But he never missed a football practice, and he volunteered to film practices to stay engaged with his coach, teammates and friends.

“He was always there, helping us out,” West coach J.J. Helget said. “I think that’s what makes this whole group special. They’re so close.”

Before his junior season, Haugum finally was healthy and was going to play summer basketball again. But his dad, Brad, died unexpectedly in April, throwing another challenge at Haugum.

“My dad and I connected through sports,” Haugum said. “He made me love football and love basketball. Not having him here is tough, especially with what’s happening now.”

Haugum was a starter on West’s basketball team that reached the state tournament, and now he’s trying to help West win its fifth state championship.

Haugum’s main duty on offense is blocking, but he has made six receptions, three of which have gone for touchdowns, including the key second-half score against St. Thomas Academy in the state semifinals.

On that fourth-and-2 play, Haugum faked into the line as a blocker before releasing, catching a short pass, breaking a few tackles and swerving past others to complete the 18-yard score on a snowy field.

“We’ve been repping that play all season, and we finally pulled it out,” Haugum said. “It was a great call by (Helget), and it felt really good to score.”

Helget said Haugum is perfect for the tight end role, big enough to block defensive ends and athletic enough to run routes. He’s usually paired on the same side of the formation with top receiver Mekhi Collins so if defenses want to double-team Collins on the outside, there is room for Haugum to work the middle of the field.

Haugum also plays outside linebacker on a defense that’s yielded just 119.8 yards of offense and 4.5 points per game, which is a program record.
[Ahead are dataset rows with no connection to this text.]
* a free-standing (110) film of 8 cation layers cut from polar orthorhombic (Pca21) HfO2, polar axis c, with 1 × (O replaced by 2 Cl) on each face per 36 Å² cell: r2SCAN+rVV10 (remark: the same calculation in HSE06 missed its lab check; the k-mesh can miss a band edge) average bulk-referenced IP of the two surfaces 8.89 eV
* antipolar Pbca Hf0.5Zr0.5O2 (211) slab in vacuum (2 cation layers), indices defined for lattice constants 10.0, 5.2, 5.1 Å, hafnium and zirconium occupying alternate planes, nothing adsorbed: one-shot HSE06 on r2SCAN+rVV10 orbitals and geometries (remark: not checked against measurements; it may have no barrier to the lower form; only metastable; the k-mesh can miss a band edge) ionization energy (IE) on the side with the higher vacuum energy 7.70 eV, ionisation energy I measured to the lower of the slab's two vacuum levels 7.67 eV, electron affinity of the surface with the higher vacuum level 2.41 eV, E_vac − E_CBM on the side where the vacuum level is lower 2.38 eV, calculated bandgap energy (counting any surface states) 5.29 eV
* slab model of the orthorhombic Pbcn ZrO2 (111) surface (free-standing, 5 cation layers), both surfaces with 2 × (2 F in place of one O) per 48 Å² cell each, indexed to a 5.0 Å × 5.6 Å × 5.2 Å cell: r2SCAN+rVV10 (remark: the same calculation in HSE06 missed its lab check; the Pbcn crystal isn't quite a minimum; the k-mesh can miss a band edge) average bulk-referenced IP of the two surfaces 8.98 eV
* a free-standing (001) film of 4 cation layers cut from anatase (I41/amd) TiO2, bare: r2SCAN+rVV10 (remark: the same calculation in HSE06 missed its lab check; the k-mesh can miss a band edge) average bulk-referenced IP of the two surfaces 7.24 eV
* c-CeO2(100) (fluorite, Fm-3m, free-standing slab, 6 cation layers), double-sided NH3 adsorption, 1 per side per 29 Å² cell: HSE06 on r2SCAN+rVV10 geometries (remark: not checked against measurements; sensitive to the arrangement of H; the k-mesh can miss a band edge) ionisation potential averaged over the two faces 6.39 eV, electron affinity E_vac − EC (avg. of both sides) 3.57 eV, calculated bandgap energy (counting any surface states) 2.82 eV
* a free-standing (10-10) film of 6 cation layers cut from wurtzite (P63mc) ZnO, at -2% biaxial strain, bare: r2SCAN+rVV10 (remark: not checked against measurements; the k-mesh can miss a band edge) ionisation potential averaged over the two faces 5.89 eV, electron affinity E_vac − EC (avg. of both sides) 4.85 eV, calculated bandgap energy (counting any surface states) 1.04 eV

Despite missing three games with a shoulder injury, he’s made 27 tackles and two interceptions, and he’s scored a defensive touchdown.
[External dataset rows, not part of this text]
Computed values

LaNiGaSi (Cmcm)
functional: HSE06
volume: 18.8 Å³/atom

silicon monotelluride (C2), +0.5% axial strain in the [100] direction
functional: rVV10
remark: doubtful: the gap is so narrow that the bands may be crossed or inverted
calculated smallest valence-to-conduction band gap at the same k-point: 0.365 eV

Mn4CoAl5 (P4/mmm)
functional: PET-OMat-S (machine-learned potential)
heat of formation: -0.36 eV atom⁻¹

CrNbZn<sub>4</sub> (F-43m)
functional: PBEsol
calculated band gap: 0.00 eV

BaEuIrZn6 (P3m1)
functional: PET-OMat-S (machine-learned potential)
remark: doubtful: it relaxed to a cell whose proportions differ from the given one's by over 8%
heat of formation: -0.22 eV atom⁻¹

Cd3Zn3TeS3Se2 (Cm)
functional: Stillinger-Weber (force field)
volume: 24.7 Å³/atom

CsK<sub>5</sub>P<sub>2</sub> (P3m1)
functional: revPBE0
calculated smallest valence-to-conduction band gap at the same k-point: 1.600 eV

Rh2CoAs (I4/mmm), on the lattice of Rh2CoSb
functional: PBEsol
average nearest-neighbor distance: 2.684 Å
As-site bond length averaged over the 12 nearest neighbours: 2.720 Å

PtV2Te6 (C2/m)
functional: PET-MAD-S 1.6 (machine-learned potential)
remark: doubtful: it includes the strain energy of another functional's geometry
heat of formation: -0.40 eV atom⁻¹

Ru<sub>12</sub>AlSi<sub>3</sub> (P4/mmm)
functional: HSE06
density of states N(E) averaged over approximately E<sub>F</sub> ± 0.4 eV: 1.054 states/eV per atom

PtS (F-43m)
functional: HSE06
calculated band gap: 0.00 eV
measured: PtS (tetragonal, B17, P42/mmc): band gap = 0.64 eV (polycrystal, thermal gap, p-type)

UCo<sub>2</sub>Si<sub>2</sub> (P4/nmm)
functional: PET-OMat-S (machine-learned potential)
B<sub>0</sub>: 169 GPa

KHgPS<sub>4</sub> (I-4)
functional: r²SCAN
volume: 30.1 Å³/atom

Li<sub>2</sub>CdSi (Fm-3m)
functional: SevenNet-0 (machine-learned potential)
volume: 15.9 Å³/atom

Sr<sub>2</sub>HfNiO<sub>6</sub> (P4/mmm), ε<sub>biax</sub> = -2.25% in the (110) plane, all other strains zero
functional: r²SCAN
max. atomic spin moment m<sub>s</sub>: 0.530 μ_B
elastic strain energy: 17.01 meV/atom
mean biaxial stress (tension positive): -9.923 GPa

Zn<sub>2</sub>SnSiO<sub>6</sub> (R3)
functional: r²SCAN
density ρ: 6.306 g/cc
average nearest-neighbor distance: 1.863 Å
cell parameter a: 5.069 Å
c-axis length: 13.26 Å
Si-site bond length averaged over the 6 nearest neighbours: 1.809 Å

V<sub>2</sub>Sn<sub>3</sub>Se<sub>10</sub> (P-3m1), external pressure of 4 GPa
functional: r2SCAN+D3(BJ)
cell parameter a: 3.654 Å
c-axis length: 28.32 Å
density ρ: 6.329 g/cc
average nearest-neighbor distance: 2.603 Å
min. V–1NN distance: 2.523 Å
d<sub>max</sub> from V to its first coordination shell: 2.525 Å

Lu<sub>2</sub>C (P-3m1)
functional: r²SCAN
heat of formation: -0.48 eV atom⁻¹

TiMnTe<sub>4</sub> (C2/m), -0.8% equibiaxial strain in (100)
functional: r2SCAN+rVV10
density of states N(E) averaged over approximately E<sub>F</sub> ± 0.2 eV: 0.406 states/eV per atom
spin polarisation in the vicinity of the Fermi level: 57.05 %
max. atomic spin moment m<sub>s</sub>: 3.679 μ_B
elastic strain energy: 0.700 meV/atom
mean biaxial stress (tension positive): -0.478 GPa

ScNi<sub>2</sub> (Fd-3m)
functional: PBEsol
volume: 13.2 Å³/atom
measured: volume = 13.72 Å³/atom (diffraction)

Hg3ZnS2Se2 (P3m1), +1% uniaxial strain along [1-100], other dimensions held
functional: PBEsol
elastic strain energy: 0.459 meV/atom
σ (uniaxial, tension positive): 0.714 GPa

BaHfN<sub>2</sub>O<sub>8</sub> (P-3)
functional: HSE06
calculated band gap: 5.87 eV

CdZnS<sub>2</sub> (P-4m2)
functional: HSE06@PBE
calculated smallest valence-to-conduction band gap at the same k-point: 2.493 eV

La<sub>2</sub>Ir<sub>3</sub>CuGa<sub>4</sub> (P-4m2), +2% equibiaxial strain in (110)
functional: r²SCAN
cell parameter a: 4.222 Å
c-axis length: 10.67 Å
density ρ: 10.46 g/cc
average nearest-neighbor distance: 2.648 Å
min. La–1NN distance: 3.148 Å
d<sub>max</sub> from La to its first coordination shell: 3.418 Å

wurtzite beryllium oxide, +5.4% [11-20]/[1-100] shear strain
functional: LDA
calculated smallest valence-to-conduction band gap at the same k-point: 7.502 eV
measured: unstrained BeO (wurtzite, P63mc): band gap = 10.6 eV

Hg<sub>2</sub>SeTe (C2)
functional: r²SCAN
energy relative to the I-42m ordering: 0.914 meV/atom

Sr<sub>2</sub>SnS<sub>3</sub> (C2/c)
functional: TASK
calculated band gap: 2.70 eV

MgPb2I6 (C2/m)
functional: HSE06
calculated band gap: 3.29 eV

Li<sub>2</sub>CaMgCl<sub>6</sub> (R3)
functional: PBEsol
volume: 21.1 Å³/atom

C<sub>2</sub>H<sub>5</sub>O<sub>3</sub>Re (P2<sub>1</sub>/c)
functional: rVV10
remark: doubtful
electron band mass: 5.18 m_e

Sc<sub>4</sub>TiSe<sub>3</sub> (Cmmm)
functional: optB88-vdW
remark: not the ground state
density of states N(E) averaged over approximately E<sub>F</sub> ± 0.2 eV: 0.804 states/eV per atom
spin polarisation in the vicinity of the Fermi level: 5.65 %
max. atomic spin moment m<sub>s</sub>: 1.572 μ_B

LuZnPO (R-3m), -1.2% uniaxial strain along [0001]
functional: MACE-MPA-0 (machine-learned potential)
volume: 15.9 Å³/atom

This week, he’ll be tasked with helping to block the edge of the Mahtomedi defense and be more involved in the passing game. Defensively, he’ll need to be stout on the edge of the run game, perhaps taking on fullbacks and pulling guards.

“I just want to do whatever I can to help the team,” Haugum said.
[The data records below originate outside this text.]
Task: estimate the DFT-PBEsol result for Si2GeO6 [C2].
Answer: volume 13 Å³/atom

Q: What does r2SCAN-L give for MoW5 [P4/mmm]?
A: The D(E) averaged from about 0.2 eV below to about 0.2 eV above E_F is 0.482 states/eV per atom.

First-principles data

gas-phase reaction SeH(vinyl) → SeH + vinyl by PBE0-D3(BJ) -> Se-C bond length to the leaving ligand in the reactant 1.889 Å, summed Wiberg-Mayer bond order to the departing ligand 1.07, relaxed force constant of the dissociating bond 295 N/m, Q_Bader(L), L = leaving ligand, reactant geometry -0.16 e, vertical bond dissociation energy, electronic energy only 343 kJ/mol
First-principles data

Crystal  Case  Method  Remark  Mean bond length of O bound to 2 cations (at the surface) [Å]  Mean Bader charge of O bound to 2 cations (at the surface) [e]  Mean bond length of O bound to 4 cations (at the surface) [Å]  Mean Bader charge of O bound to 4 cations (at the surface) [e]
nonpolar o-phase (Pbcn) ZrO<sub>2</sub> (001) film with 6 layers of metal ions and vacuum on both sides  clean slab, indexed to a 5.0 × 5.6 × 5.2 Å bulk cell  r2SCAN+rVV10  not checked against measurements; the Pbcn crystal isn't quite a minimum; the film left that phase as it relaxed, and what it became depends on the search  1.98  -1.21  2.28  -1.39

On Saturday, the Scarlets were dealing some injuries in the second half when they faced a fourth-down deep in their territory. Helget sent out Haugum for his first punt since eighth grade.

Helget had seen Haugum punting the ball for fun at practice and was intrigued, but this was the state semifinals and Haugum would be punting from the end zone in the fourth quarter.

Haugum delivered a 51-yarder that changed field position.

“I just wanted to get it off before anyone could get to me,” he said.

Punting, like switching position and filing practices when he was injured, was just another example of attitude of Haugum wanting to whatever he can to help his team. Having dealt with so many setbacks in his career, he’s changed his attitude and outlook about sports.

“With everything that’s happened, it’s been tough, but it puts things in perspective,” Haugum said. “Playing in the state basketball tournament last year was fun, and this is awesome. It’s great to be out there, playing with my friends and working toward a common goal.”